Banks are trying to make it affordable to buy and own equities. Personally, I think that having a little investment is good, as it is one of the better ways to grow your wealth. A lot of researches have shown that over a long run, equities often outperform the rest as an investment product. The only problem is that equities often trade in standard lots. At SGX, it is traded in lots of 1000 shares. There are talks that the exchange will lower it to 100 soon, but it is still some time away from actual implementation. In the meantime, what option do consumers have when they want to own shares, but yet have only a small pool of money to invest?

Regular Savings Plan


OCBC and POSB each came out with some Regular Savings Plan (RSP) that targets this group of consumers. Each month, consumer will use a fix amount to buy the equities or exchange traded fund of their choice. This means that when the price are high, it will buy fewer lots, but when the prices are low, it will buy more lots. In investment terms, this is called dollar cost averaging. In the long run, it tries to make your overall purchase price of the equities lower than the current traded price.

The Plans

For OCBC, the plan is called Blue Chip Investment Plan (BCIP). Below are the highlight from this plan.
  • Invest with monthly minimum amount of $100
  • Can choose to buy stocks in 19 counters that are part of the STI, or 1 ETF that tracks the STI.
  • Buying fee of 0.3% of transacted price or $5, whichever is higher
  • Selling fee of 0.3% of transacted price or $5, whichever is higher
For POSB, the plan is called Invest Saver. Below are some of the features from this plan
  • Invest with monthly minimum amount of $100
  • Can only buy an ETF that tracks the STI
  • Buying fee of 1% of transacted price
  • Selling fee of 1% of transacted price
The above does not take into account on-going promotions that the individual banks are having on this product.

Comparison

You may ask, which one will be a more suitable product for me?
I will say it all depends on your need.

Q: Would you want to buy blue chip counter or only ETF?
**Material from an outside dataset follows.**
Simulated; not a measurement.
{"formula": "Ba2Au3Ga4Al", "space_group": "P-4m2", "property": "orbital make-up of the electronic states", "method": {"name": "r²SCAN, with Löwdin's projections of the states", "program": "our DFT code", "known_error": "In our tests on 61 crystals, our DFT code and VASP agreed within 0.05 eV on a centre and 1 point on a share nine times in ten, but another choice of orbitals often changes a share by 10 to 60% of itself, and typically moves a centre by 0.1 eV, or by 0.3 for an early metal's d and 0.7 for a metal's p."}, "notes": ["Our DFT code projects the states on free atoms' orbitals, made orthogonal by Löwdin's method, and our own script averages over energy, so counts and shares are approximate.", "A shell's centre is the mean energy of the middle 80% of its filled states, over all its element's atoms, and its marks are the means around their 10% and 90% points. Its count includes its share of the bonds, so a formally empty shell has one too.", "Energies are from the Fermi level, and states are counted down to −12 eV, or −17 for Ba 5p, Ga 4s, Ga 4p and Al 3p. A shell may have gaps between its marks, so its centre is a mean and needn't be a level. Weight in a distant band can pull a mark far out, and the centre too.", "Densities of states are of both spins, and are converged to about 5%, except beside narrow peaks and in dips. Those at the Fermi level are averaged over about 0.1 eV, so beside a steep edge they take in its tail.", "The rest of the states lies in shells that aren't named, such as most elements' outer s, or in no orbital, as between the atoms. Most metals' empty p shells aren't projected on, so their neighbours' counts and shares take in part of that weight.", "The empty d shell of Ba is projected on for the shares, and not for the counts.", "The d shell of Ba is wide enough to take in part of the neighbours' states, so its weight at the Fermi level can be too high.", "These states are calculated without spin–orbit coupling, which would split Au 5d and Ba 5p."], "structure": {"cell": {"a": 4.527, "c": 11.061}, "sites": [["Ba", "2g", 0, 0.5, 0.2529], ["Au", "1a", 0, 0, 0], ["Au", "2g", 0, 0.5, 0.6248], ["Ga", "1c", 0.5, 0.5, 0.5], ["Ga", "1d", 0, 0, 0.5], ["Ga", "2g", 0, 0.5, 0.8691], ["Al", "1b", 0.5, 0.5, 0]], "relaxed_in": "r²SCAN", "starting_structure": "a calculated one from the Alexandria database"}, "values": {"filled_shells": {"Ba 5p": {"electrons_per_atom": 5.9, "centre_eV": -13.38, "lower_mark_eV": -13.5, "upper_mark_eV": -12.2}, "Au 5d": {"electrons_per_atom": 9.6, "centre_eV": -4.91, "lower_mark_eV": -5.9, "upper_mark_eV": -3.7}, "Ga 4s": {"electrons_per_atom": 1.4, "centre_eV": -6.1, "lower_mark_eV": -8.7, "upper_mark_eV": -1.7}, "Ga 4p": {"electrons_per_atom": 2.5, "centre_eV": -2.77, "lower_mark_eV": -7.4, "upper_mark_eV": -0.3}, "Al 3p": {"electrons_per_atom": 2.2, "centre_eV": -3.33, "lower_mark_eV": -8.3, "upper_mark_eV": -0.6}}, "states_at_the_fermi_level_per_eV_per_atom": 0.47, "mean_states_per_eV_per_atom_in_ranges_from_the_fermi_level": {"−1.5 to 0 eV": 0.45, "−0.3 to 0 eV": 0.52, "0 to 0.3 eV": 0.43, "0 to 1.5 eV": 0.35}, "shares_at_the_fermi_level_percent": {"Ga 4p": 50, "Ba 5d": 25, "Au 5d": 7, "Al 3p": 5, "Ga 4s": 4, "the rest": 10}, "states_at_the_fermi_level_per_eV_per_atom_of_its_element": {"Ba 5d": 0.58, "Au 5d": 0.1, "Ga 4s": 0.047, "Ga 4p": 0.58, "Al 3p": 0.24}}, "ground_state": {"method": "r²SCAN", "program": "our DFT code", "energy_above_hull_meV_per_atom": 58, "magnetic_order": "none"}, "notes_on_the_results": {"notes": ["Within 1.5 eV of the Fermi level the density of states, per eV and atom and averaged over about 0.1 eV, is highest (0.60) at −0.50 eV. It stays above half of that from −2.18 to +1.18 eV, which reaches beyond those 1.5 eV. Within 1.5 eV of the Fermi level it is lowest (0.24) at +1.45 eV."]}, "run_times": {"this_property": ["Our DFT code, r²SCAN single point with density of states, 2 runs (10 atoms, 256 k-points, 1,350-point k-mesh for the density of states): 31 to 46 s each on 16 vCPUs (AMD EPYC).", "Of these, the runs added for the analysis of the shells (methods run: r²SCAN) used 12 vCPU-minutes.", "Of these, the runs added for the analysis of the Fermi level (methods run: r²SCAN) used 8.3 vCPU-minutes.", "A calculation may also rest on runs that weren't added for it."]}}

If you want to buy blue chip, then you need to sign up BCIP. But if you are looking to buy ETF, then you will have the option to sign up either one.

Q: If I am buying ETF, which one will I pay less transaction fee?
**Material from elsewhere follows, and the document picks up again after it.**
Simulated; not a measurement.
{"formula": "Ce5UN6", "space_group": "C2/m", "property": "magnetic ground state among collinear orders", "method": {"name": "r²SCAN", "program": "dft", "known_error": "On compounds of Ce, Yb and the actinides in our tests, it told rightly whether a magnet has a net moment or is an antiferromagnet in 29 of 41, and gave moments to 30 of 43 that have no magnetic order. Its competing phases and elements may have used any of our builds. Put on one zero, their energies agreed within 0.13 meV per atom in nine of ten, but about one magnetic run in fifty ended in another state."}, "notes": ["The moments are spins alone, and a site's is that within a sphere whose radius is about 0.4 of its atom's shortest bond.", "A label such as Ce1 counts that element's sites, in the structure's order.", "The values with spin–orbit coupling rest on a further run, with no atom moved and the spins started along c. All the others leave it out. A small change in Ce's spin doesn't show that the coupling matters little.", "r²SCAN leaves the 4f electron of trivalent Ce at the Fermi level, which can make an insulator a metal. A partly filled 4f shell has several states in r²SCAN, and a calculation can end in one that is up to 0.1 eV per atom above the lowest.", "A partly filled 5f shell has several states in r²SCAN, and a calculation can end in one that is up to 0.1 eV per atom above the lowest, with another gap and another ranking of the magnetic orders. In our tests, r²SCAN's volumes for metals with moments on uranium ran from 4% too small to 7% too large. In our tests against measurement, r²SCAN bound U₂N₃ too strongly, by 0.12 to 0.15 eV per atom, though it had UN's formation energy right.", "The moments on uranium are the spins alone, without the orbital moment, which opposes the spin and is usually as large or larger. The real moments on uranium, and their order, may be quite different, and in many such metals they vanish.", "DFT can miss strong correlation in the 5f bands of uranium, so the real states at the Fermi level may be quite different.", "r²SCAN can give a metal moments that are too large, or that the real one lacks, and can choose the wrong order.", "The moment on Ce is the spin alone, without the orbital moment, which opposes the spin and is usually larger."], "caution": "Some of these results are doubtful; see the notes after them.", "values": {"magnetic_order": "antiferromagnetic", "kind_of_order_is_decided_in_this_method": false, "net_moment_μB_per_formula_unit": 0.0, "site_moments_μB": {"Ce1": [0.64, -0.64], "Ce2": [0.63, -0.63], "Ce3": [0.58, -0.58], "U": [0.77, -0.77], "N1": [0.03, -0.03], "N2": 0.0}, "with_spin_orbit": {"sizes_of_spin_moments_μB": {"Ce": 0.59, "U": 0.64}}, "without_it_on_the_same_k_points": {"sizes_of_spin_moments_μB": {"Ce": 0.61, "U": 0.77}}, "list_of_orders": [{"order": "the ground state's order (spins opposed in 3/4 of the U–U pairs at 6.18 Å, all of the Ce1–Ce2 pairs at 3.55 Å, half at 3.58 Å and 2/3 of the Ce3–U pairs at 3.57 Å)", "energy_meV_per_magnetic_atom": -2.4}, {"order": "spins opposed in half of the U–U pairs at 6.18 Å, none of the Ce1–Ce2 pairs at 3.55 Å, all at 3.58 Å and 2/3 of the Ce3–U pairs at 3.57 Å", "energy_meV_per_magnetic_atom": -1.9}, {"order": "Ce opposed to U (spins opposed in none of the U–U pairs at 6.18 Å, none of the Ce1–Ce2 pairs at 3.55 Å, none at 3.58 Å and all of the Ce3–U pairs at 3.57 Å)", "energy_meV_per_magnetic_atom": 0}]}, "structure": {"cell": {"a": 6.183, "b": 10.702, "c": 6.175, "beta": 109.37}, "sites": [["Ce", "2a", 0, 0, 0], ["Ce", "4g", 0, 0.3312, 0], ["Ce", "4h", 0, 0.1664, 0.5], ["U", "2d", 0, 0.5, 0.5], ["N", "4i", 0.2709, 0, 0.7365], ["N", "8j", 0.2301, 0.3465, 0.7296]], "relaxed_in": "r²SCAN", "starting_structure": "a calculated one from the Alexandria database"}, "ground_state": {"method": "r²SCAN", "program": "dft", "energy_above_hull_meV_per_atom": 0}, "notes_on_the_results": {"notes": ["By their coarse meshes of k-points, the list's energies can be several meV off.", "The magnetic order is undecided, since the lowest states are too close to rank with confidence. One of them has a net moment of 3.2 μB per formula unit, and the values are for another. U spins are opposed in 3/4 of the U–U pairs at 6.18 Å and in none at 7.14 Å. Ce spins are opposed in all of the Ce1–Ce2 pairs at 3.55 Å and in half of the Ce2–Ce2 pairs at 3.55 Å. The spins form alternating (111) layers, 1.1 Å apart.", "This is the lowest state found from 44 collinear starts. The list's distances and energies, per Ce or U atom, are from rougher runs with fewer k-points, on the structure relaxed from parallel spins. With the two compared states relaxed and with the full k-points, this state lies 2.9 meV per Ce or U atom below the state that parallel spins led to. Some spins of a parallel start turned over by themselves, so there is no relaxed parallel state to compare with. The list leaves out further states, from +2.4 up."]}}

It all depends on how much you want to invest. If  you are investing less than $500 per month, POSB Invest Saver will be a better choice, as there is a minimum transaction fee of $5 for OCBC. But if you are investing more than $500 per month, then OCBC will provide you with a more cost effective solution.

Summary

Even if you are already investing through your broker, there is no harm in signing up for this plan. The transaction cost for small investment amount is very much lower than what a typical broker charges for buying shares. Which plan you choose will ultimately depends on your investment goals. But one time is for sure, investing regularly and early is the best way to beat the up and down of the market.